As I drive up to the intercom, it's a process. Forget the fact that I'm a New Yorker living in North Carolina and have to mentally translate what the employee is saying from southern to northern before I answer and then have to wait for them to translate my answer back into southern in their own head:
"Will y'all be wantin' some saaawce?"
(southern to northern translation):
"Do you guys want any sauce?" (Or the Brooklyn dialect: "Juguys wawnt any sawce?")
But, because of my window situation, I also have to take off my seat belt, unlock my door, crack it open and yell my responses around it.
Then when I roll forward to the window, I have to do the whole ritual all over again-- except the seat belt which is still undone-- while handing over my debit card in exchange for bags of food and cardboard cup holders... and then check my order and re-click my seatbelt before driving off.
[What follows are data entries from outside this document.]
[PBEsol] Ge3N4 (I-43d, no. 220): calculated minimum direct band gap = 1.607 eV
[MEAM (force field)] rock-salt TiN (Fm-3m), +0.75% uniaxial strain along [110]: average volume per atom = 9.6 Å³ per atom [measured: unstrained TiN (Fm-3m): volume 9.51 Å³/atom (diffraction)]
[PBE] ZrBi (P63/mmc): calculated energy band gap = 0.00 eV
[MACE-MPA-0 (machine-learned potential)] Zn4Cd3MgO8 (Pm, no. 6): bulk modulus K = 107 GPa
[LDA] Al5GaP3Sb3 (Cm, no. 8), +1% [010] uniaxial strain: strain energy = 0.613 meV atom⁻¹, applied uniaxial stress (σ > 0 for tension) = 0.885 GPa
[PET-OMAD-S (machine-learned potential)] InPd2Ni (F-43m, no. 216), at 4 gigapascals: average volume per atom = 14.4 Å³ per atom
[MACE-MPA-0 (machine-learned potential)] CoAgAl2 (P4/mmm) (remark: not the ground state): bulk modulus K = 137 GPa
[AM05] MgCrO2 (P4/mmm) (remark: not the ground state): magnetic moment per atom = 0.51 μ_B/atom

First-principles data

HSE06+SOC gives holes in Bi2InO6Y (P21/c) an absolute Seebeck coefficient S(T = 600 K) at doping level N = 1e+18 cm⁻³ of 796 μV/K, an absolute Seebeck coefficient S(T = 600 K) at doping level N = 1e+19 cm⁻³ of 598 μV/K, an absolute Seebeck coefficient S(T = 600 K) at doping level N = 1e+20 cm⁻³ of 399 μV/K and an absolute Seebeck coefficient S(T = 600 K) at doping level N = 1e+21 cm⁻³ of 200 μV/K.

r2SCAN+SOC predicts that holes in La2O5Sn (Pnma) (remark: The holes are so heavy that they may hop rather than move in bands, which the calculation assumes) has an absolute Seebeck coefficient S(T = 600 K) at doping level N = 1e+18 cm⁻³ of 810 μV/K, an absolute Seebeck coefficient S(T = 600 K) at doping level N = 1e+19 cm⁻³ of 612 μV/K, an absolute Seebeck coefficient S(T = 600 K) at doping level N = 1e+20 cm⁻³ of 414 μV/K and an absolute Seebeck coefficient S(T = 600 K) at doping level N = 1e+21 cm⁻³ of 216 μV/K.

The response by the eight cars behind me is very different in the two areas of the country. If I were back home, I would be experiencing what true New Yorkers call "multi-tasking": People beeping their horns, slapping the outside of their car doors through the open window in frustration, and yelling in my general direction:
"What's the hold-up, you stupid bastard?"
Then, as each driver takes a turn alerting the one behind them to the fact that I'm a female, they'd all amend their remarks to:
"What's the hold-up, you stupid bitch?"
Then the entire angry mob would strike up a camaraderie in their mutual hatred for me and yell back and forth to each other:
"What's she doin' up there?!"
"Her credit card's probably no good!"
"Is she the idiot or is it the one workin' at the window?!"
In the South, there's none of that. I'm not sure exactly why. Either the slower pace has made people oblivious to the fact that my transaction is taking way longer than it should, or church has taught them patience and not to stress dumb stuff, or they're mumbling to themselves but wouldn't dare yell it out, or they can hear that I'm not from here and are content in knowing that I'm one of the few in the line who's unarmed.
And so I avoid it all: The two strands of side-by-side drive thru lanes, each with twenty-nine cars in it, the person taking your order at the menu who's simultaneously taking someone else's money at the window; Berlitz school of south/north translation through a closed window or around an ajar door through an intercom; the disgruntled customer behind me turning the drive-thru into a drive-by...
I park what's left of my car and summon up enough energy to get out, walk into the place and be greeted by the one employee who hasn't a thing to do: The only one in the whole place not handling the drive-thru. "Welcome... May I take your order?"... And my last nerve remains intact... For now anyway.